If Nanosolar can actually sell photovoltaics at $1/watt--and assuming that they have a lifetime equivalent to other photovoltaics of 25-30 years--then solar will rapidly replace most other energy sources in the United States. It would even make nuclear power questionable, I suspect. Not only are we talking about something that will render coal, oil, and even hydropower obsolete, but it also means that pure electric cars start to look viable.

Chevrolet's Volt concept car, for example, is a hybrid--but a rather interesting twist on the hybrid. The theory is this: "Seventy-eight percent of commuters drive 40 miles or less to and from work." The Volt is intended to carry enough of a charge that most people can plug it in at home every night, and never have the gasoline engine run. Also, unlike other hybrids, where the gasoline engine both recharges the batteries and directly drives the wheels, the Chevy Volt's engine only recharges the batteries:
Substituting an electric generator for plug-in hybrids' internal-combustion engine simplifies the engineering process because it doesn't require managing multiple power sources, according to Posawatz, and it cuts costs by eliminating a mechanical transmission.

While a hybrid drive train is more energy efficient than the Volt's, the new car will get about 50 mpg when the generator is on.
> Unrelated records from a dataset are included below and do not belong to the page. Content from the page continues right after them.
Compound & Space group & Case & Functional & Remark & Result \\
\hline
LiSc(ZrO3)2 & R-3 & - & ML-r2SCAN & - & effective mass of electrons 2.51 m_0 \\
KScSi2O6 & C2/c & (110) surface & an ML model of the study of adsorption in HSE06+D4 (starting from r2SCAN's structures) & - & O* adsorption energy ΔE_ads (hybrid DFT, HSE06+D4) 3.17 eV \\
CuScSnSeS2 & Cmcm & - & ML-r2SCAN & - & optical dielectric constant calculated with r2SCAN 11.4 \\
Ag2HgGeS4 & P-1, #2 & - & ML-r2SCAN+rVV10 & - & effective mass of electrons 0.174 m_0 \\
Ba3PdAs & P21/c, #14 & - & ML-r2SCAN+rVV10 & - & bulk modulus B 26.6 GPa \\
SrLa3TiSe12 & R-3m, #166 & - & ML-r2SCAN+rVV10, from the Fermi surface & - & average Drude plasma frequency 2.94 eV \\
ThNb3As2(120) surface & P42/n, #86 & - & ML-r2SCAN & - & work function Φ 3.56 eV \\
SrCaNiAl & R3m, #160 & - & ML-r2SCAN+rVV10 & - & heat of formation -0.19 eV per atom \\
AgSbSe3 & C2/m & - & ML-HSE06 & - & predicted energy band gap 0.00 eV \\
Ca-terminated CaTiO3(010) (orthorhombic perovskite structure) with a CuPd(110) overlayer & - & - & ML-r2SCAN+rVV10 with HSE06 band edges & - & Schottky barrier height for electrons 1.50 eV \\
ordered GeSe0.25S0.75 & P-1, #2 & point defect O_Se & an ML model of the study of a defect (r2SCAN+rVV10, against HSE06's band edges) & further charges may be stable & formation energy of the defect with the Fermi level at mid-gap, under growth conditions that favour it 0.84 eV \\
WS2 monolayer contacted by Ru(10-11) & - & - & ML-r2SCAN+rVV10 with HSE06 band edges & this method failed a lab check & Schottky barrier height for electrons 0.87 eV \\
β-(Al0.375Ga0.625)2O3/β-(Al0.625Ga0.375)2O3, strained to β-AlGaO3 (010) & - & - & an ML model of a dielectric-dependent hybrid + SOC & this method failed a lab check & conduction-band offset (second layer minus the first layer) 0.55 eV \\
AlAs/In0.5Al0.375Ga0.125P, strained to In0.25Al0.75As (001) & - & - & ML-HSE06 + SOC & this method failed a lab check & valence-band offset (first layer minus the second layer) 0.12 eV \\
Ba6Ge5N2 & Pmmn, #59 & - & ML-HSE06 & - & predicted energy band gap 0.00 eV \\
W & Im-3m, #229 & isolated Ag impurity & ML-r2SCAN & - & solution energy E_sol (elemental solute reference) 2.68 eV \\
In0.0625Al0.125Ga0.8125N/CdZnO (25% Cd), strained to ZnO (10−10) & - & - & ML-HSE06 + SOC & this method failed a lab check & conduction-band offset (second layer minus the first layer) -0.78 eV \\
Mn2Fe3Co & P4/mmm, #123 & - & ML-r2SCAN & - & average linear thermal expansivity at T = 300 K 11.7 ×10⁻⁶ K⁻¹ \\
crystalline Hf3TaN4/amorphous SiO2 stack & - & - & ML-r2SCAN & a learned potential made the glass & unrelaxed work of adhesion 0.54 J m-2 \\
CaSn2O5 & Cmcm, #63 & point defect Ca_Sn, in the growth that favours it most & ML-r2SCAN with HSE06 band edges & further charges may be stable & formation energy with the Fermi level at midgap 3.11 eV \\
NaCa3TaO6 & R-3c, #167 & point defect Cs_Ca & an ML model of the study of a defect (r2SCAN, against HSE06's band edges, with one trapped carrier's self-interaction removed) & further charges may be stable & formation energy of the defect with the Fermi level at mid-gap, under growth conditions that favour it 1.21 eV \\
InGaP (56.25% In)/GaAsP (12.5% P), strained to In0.3125Ga0.6875P (001) & - & - & ML-HSE06 + SOC & this method failed a lab check & valence-band offset (first layer minus the second layer) -0.38 eV \\
non-crystalline (Ta2O5)0.551(P2O5)0.144(BaO)0.305 & - & - & ML-r2SCAN+rVV10 & a learned potential made the glass & density 6.39 g/cm³ \\
hexagonal CdSe(11-20)/rhombohedral CuInO2(01-12) heterointerface & - & - & ML-r2SCAN+rVV10 with HSE06 band edges & - & valence-band offset (film minus the substrate) -0.17 eV \\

Predictions of a model fitted to DFT for materials that may not exist.

Compound	Symmetry	Method	Remark	Result
GaN(0001)A [P63mc]/Sr2B2O5(001) [P21/c]	-	ML-r2SCAN+rVV10 with HSE06 band edges	-	valence-band offset (film minus the substrate) 1.14 eV
MgCuAu14	P4/mmm, tetragonal	ML-r²SCAN	-	shear modulus of elasticity 21.1 GPa
LiCo2Ge	Fm-3m, cubic	ML-r²SCAN	-	shear modulus of elasticity 101 GPa
non-crystalline (WO3)0.55(HfO2)0.34(TiO2)0.11	-	ML-r2SCAN+rVV10	a learned potential made the glass	elastic modulus 56 GPa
1. P63/mmc Ti3SiC2(0001) on P63/mmc Co(0001): ML-r2SCAN+rVV10 (remark: this method failed a lab check) work of separation 5.01 J/m2
2. Ge2Sb2Se5(0001) (P-3m1) with a monoclinic HfZrO4(001) [ferroelectric hafnia (100)] overlayer: ML-r2SCAN+rVV10 (remark: this method failed a lab check) work of separation 0.34 J/m2
3. BaZrO3(110) with a Hf(0001) overlayer: ML-r2SCAN+rVV10 (remark: this method failed a lab check) work of separation 2.16 J/m2
4. BaSnO3(110) with a BaCu2S2(100) overlayer: ML-r2SCAN+rVV10 (remark: this method failed a lab check) work of separation 1.37 J/m2
5. bcc W(100) with a PdCoO2(01-15) overlayer: ML-r2SCAN+rVV10 (remark: this method failed a lab check) work of separation 4.61 J/m2
6. AlWO4(20-1) with a LiNbO2(0001) overlayer: ML-r2SCAN+rVV10 (remark: this method failed a lab check) work of separation 1.11 J/m2
7. FeSe2(001) with a ScPdSb(110) overlayer: ML-r2SCAN+rVV10 (remark: this method failed a lab check) work of separation 1.60 J/m2
8. Pnma NiSi(001) on P213 RuSi(110): ML-r2SCAN+rVV10 (remark: this method failed a lab check) work of separation 3.46 J/m2
9. CoSi2(110) with a Bi2Se3O10(100) overlayer, fit 2: ML-r2SCAN+rVV10 (remark: this method failed a lab check) work of separation 1.53 J/m2
10. AlInP2(001) [zincblende (100)] with a Ti2AlC(0001) overlayer, fit 3: ML-r2SCAN+rVV10 (remark: this method failed a lab check) work of separation 3.00 J/m2
11. MgSe2(100) with an Y2C3(110) overlayer: ML-r2SCAN+rVV10 (remark: this method failed a lab check) work of separation 2.87 J/m2
12. B4C(010) with a NbSe2(0001) overlayer: ML-r2SCAN+rVV10 (remark: this method failed a lab check) work of separation 1.43 J/m2
13. GaAs(100) with a NbB2(0001) overlayer: ML-r2SCAN+rVV10 (remark: this method failed a lab check) work of separation 3.43 J/m2
14. LuTaO4(010) with a HfTe2(0001) overlayer: ML-r2SCAN+rVV10 (remark: this method failed a lab check) work of separation 0.30 J/m2
15. BeSiN2(010) with a ScPd3(110) overlayer: ML-r2SCAN+rVV10 (remark: this method failed a lab check) work of separation 2.38 J/m2
16. ZrOS(100) with a Li(100) overlayer: ML-r2SCAN+rVV10 (remark: this method failed a lab check) work of separation 2.03 J/m2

Crystal & Space group & Case & Method & Remark & Result \\
\hline
Ti$_{2}$AgZn$_{3}$ & R-3m, #166 & - & ML-r2SCAN meta-GGA & - & stiffness matrix element C$_{13}$ 75 GPa \\
Mn2Rh4SnGe & P4/mmm & - & ML-r2SCAN meta-GGA & - & interband part of Im ε(ω) at a photon energy of 0.5 eV 16.1 \\
MnAg2Al6 & P-62m & - & ML-r2SCAN meta-GGA & - & stiffness matrix element C$_{13}$ 65 GPa \\
Mn$_{3}$TiO$_{8}$ & P6$_{3}$mc, #186 & - & ML-r2SCAN+U shifted to the HSE06 gap & - & RI at 589 nm (polarization ⊥ c) 2.65 \\
NaScS$_{2}$ & P2$_{1}$/c, #14 & - & ML-r2SCAN meta-GGA & - & valence-band density-of-states effective mass 1.36 m_e \\
YAg$_{4}$B$_{2}$ & Cmmm, #65 & - & ML-r2SCAN meta-GGA & - & electronic DOS at the Fermi energy 0.324 per eV per atom \\
La$_{2}$MnSnSb$_{4}$Rh$_{5}$ & P-4m2, #115 & - & ML-r2SCAN meta-GGA & - & ρ·λ 23.5 ×10⁻¹⁶ Ω m² \\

Because electricity is currently so cheap, in commute mode, the cost is about 1/5th that of gasoline. Obviously, at $1/watt for photovoltaics, this might be even cheaper. And because the plan is to have it recharge in about six hours from a 110 VAC outlet, it is a bit more mass market than the Tesla Motors vehicle, which takes either 33 hours to recharge--or a special, 220 volt, 70 amp circuit to recharge in 3.5 hours.